The school year is now in full swing, and Park Slope’s many teachers have returned to their classrooms to begin a new year of lessons, games, and projects with their students. We met with two neighborhood teachers, Ilana Dogim from P.S. 321 and Chris Rochford from P.S. 39, to find out what’s in store for Park Slope students this year and what makes teaching in our neighborhood unique.
“I see my role as helping students fall in love with learning, themselves, and their community, from our classroom to the entire planet,” says Ilana Dogim, who has taught at P.S. 321 on 7th Avenue for the past thirteen years. “I am a huge supported of project-based learning. Students get much more out of their education if they get to actually ‘touch’ it and ‘create’ it for themselves.” Throughout the school year, Ilana’s classroom transforms into the Amazon Rain Forest, Plymouth Plantation, and a “Canstruction” exhibit, and her students get to experience life as everything from pilgrims to the Yanomami tribe. “These activities span the curricular areas through research and publication as well as measurement, painting, and community building,” she says, noting that in addition to keeping content exciting for students, it also allows her to meet the needs of each individual student based on academic levels and interests.
In addition to Ilana’s knack for making hands-on learning fun, she also knows the importance of the parent-teacher relationship. “I am in constant contact with parents via e-mail. I believe these communications are incredibly important to my students. Having them see their parents working with me as a team can make a huge difference when dealing with any obstacles that can come into play as well as giving students a stronger sense of the support around them. In the end, I believe my classroom is a family, and that family includes myself, my students, and their caregivers.”
Constant availability and communication between parents and teachers is also key for Chris Rochford, who teaches kindergarten at P.S. 39 on 6th Avenue and 8th Street. “It’s easy for me to quell a parent’s concerns when they’re thinking of them as opposed to having to wait a night or write me an email and I have to get back to them,” he says.

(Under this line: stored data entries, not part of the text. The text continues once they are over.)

First-principles data

PBE predicts that EuRh2Si2 (No. 139) has a formation energy of -1.01 eV per atom.
r²SCAN+rVV10 gives Ba4HgCdP4 (No. 8) a formation energy of -1.05 eV per atom.
r2SCAN gives Gd6C2O5 (No. 166) a formation energy of -2.52 eV per atom.
r²SCAN+D4 predicts that HfMoO4(TeO3) (No. 2) has a formation energy of -2.31 eV per atom.
r²SCAN+rVV10 gives Rb3OBr (No. 221) a formation energy of -1.46 eV per atom.
r²SCAN+U+rVV10 predicts that Sr2CoO3F (Fmm2) has a formation energy of -2.69 eV per atom.
PBE gives LaRu2As2 (No. 139) a formation energy of -0.76 eV per atom.
r2SCAN gives Zr2Ti6Ta (No. 191) a formation energy of 0.07 eV per atom.
r2SCAN gives BaBeSi (No. 194) a formation energy of -0.23 eV per atom.
r2SCAN gives MnBeSi (No. 44) (no spin) a formation energy of -0.05 eV per atom.
r2SCAN gives Cs3AuSn2 (No. 121) a formation energy of -0.34 eV per atom.
r2SCAN gives RhTaO4 (No. 109) a formation energy of -2.18 eV per atom.
r²SCAN+rVV10 gives BaAg4TeSe2 (No. 63) a formation energy of -0.66 eV per atom.
r2SCAN gives NbVMn (No. 74) a formation energy of -0.10 eV per atom.
PBE predicts that NdMo2SiN (No. 63) has a formation energy of -0.71 eV per atom.
r2SCAN predicts that LiAlH4 (Cc) has a formation energy of -0.18 eV per atom. As measured, LiAlH4 (P21/c) has a formation enthalpy of -116.3 kJ/mol (298.15 K).
r²SCAN+rVV10 predicts that Ca2BiVO6 (No. 36) has a formation energy of -2.75 eV per atom.
r²SCAN+U+rVV10 gives CrCl2 (No. 71) a formation energy of -1.26 eV per atom. Measurements on CrCl2 (orthorhombic, Pnnm) find a formation enthalpy of -395.4 kJ/mol (298 K).
r2SCAN predicts that CeNi5Sb3 (No. 63) has a formation energy of -0.39 eV per atom.
r2SCAN predicts that TlMnSe2 (No. 119) has a formation energy of -0.57 eV per atom.
HSE06 gives LiLaAg2P2 (No. 164) a formation energy of -0.82 eV per atom.
r2SCAN predicts that Na2C3O7 (No. 4) has a formation energy of -1.59 eV per atom.
r2SCAN predicts that Na2Fe(SO4)2 (No. 5) has a formation energy of -1.70 eV per atom.
r2SCAN gives MgAu2Sn3Bi3 (No. 160) a formation energy of -0.11 eV per atom.
r2SCAN gives Li5Sr2Ga12 (No. 166) a formation energy of -0.34 eV per atom.
r²SCAN+rVV10 gives CsGaSnTe4 (No. 125) a formation energy of -0.58 eV per atom.
r2SCAN predicts that Y2MgNi2 (P4/mbm) has a formation energy of -0.32 eV per atom.
PBE gives YAl3Si (No. 156) a formation energy of -0.21 eV per atom.
PBE gives KMnAlH7 (Cmme) a formation energy of -0.08 eV per atom.
r2SCAN gives Ba2(O2)F2 (No. 139) a formation energy of -2.93 eV per atom.
r²SCAN+rVV10 predicts that AlPS4 (No. 16) has a formation energy of -0.67 eV per atom.
r²SCAN+rVV10 gives CsBiTe2 (R-3m) a formation energy of -0.74 eV per atom.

Beyond being just an e-mail or phone call away, Chris also likes visiting his students and their parents at home. “When I was in first grade, my parents had my teacher over for dinner, and that’s such a vivid memory in my head,” he says. “I wanted to make that opportunity available for my students. I really enjoy it.”
Instead of keeping P.S. 39’s three kindergarten classes self-contained, each room claims a different learning space. “We’ve combined everything so we have a reading and writing environment, a math and science environment, and a dramatic play and social studies environment, and we switch with our class into the different rooms for the different lessons of the day,” Chris says. “It’s one way that’s great for camaraderie – they all get to see each other, and we really get to know everybody in kindergarten. So it’s really a fantastic setup.” The P.S. 39 building is railroad-style, so Chris says it’s a very close-knit community: “There are no hallways, there are doors that have been subdivided. It’s very different than going into your classroom and closing your door. I’m constantly seeing and interacting with my fellow teachers.” P.S. 39’s collaborate environment also extends into the community, and the students take field trips to Prospect Park, the Brooklyn Public Library, and local businesses ranging from ice cream parlors to print shops both in Park Slope and surrounding neighborhoods.

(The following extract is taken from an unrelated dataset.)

{"compound": "RbKGa2H2", "space_group": "Cm", "method": "r²SCAN", "ΔE_mix vs. R-3m KGaH and R-3m RbGaH [meV per atom]": 2.983}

Both Chris and Ilana find teaching students to be both a rewarding and mutual learning experience. “Watching my students fall in love with learning, begin to discover their own unique strengths and weaknesses, and grow into more independent thinkers is incredibly rewarding,” Ilana says. “Being part of the creation of a safe and supportive community where students respect and support each others’ differences in addition to their similarities is also very rewarding.” As for learning from the students, Chris says the process is daily “because you’re constantly modifying your approach. You can make the best lesson plan in the world, but when it’s delivered, it’s all based on how the students receive it and their ability to follow that lesson plan. Sometimes it works, and sometimes it’s an absolute disaster – I mean we learn something, but it just didn’t flow the way that we planned, and then you regroup and you revamp. So I’m learning a significant amount from the kids, even in kindergarten.” Chris also knows the lasting impression he makes on his students and brings that awareness to his teaching every day. “That weighs on my mind with the way that I speak and the words that I use. I absolutely want to leave them with the happiest kindergarten experience. I can set the tone for their entire educational career – every teacher can.”
School has been in session for weeks now, but back in August, Ilana told us she was looking forward to countless things about her job as a teacher. “I can’t wait to create our messy art projects. I’m eager to hear about my students’ unique interests and experiences. I can’t wait to make them laugh for the first time. I can’t wait to see the look on their faces when they achieve something they thought was beyond their reaches. There’s so much more I’m looking forward to, but I think this is a good start.”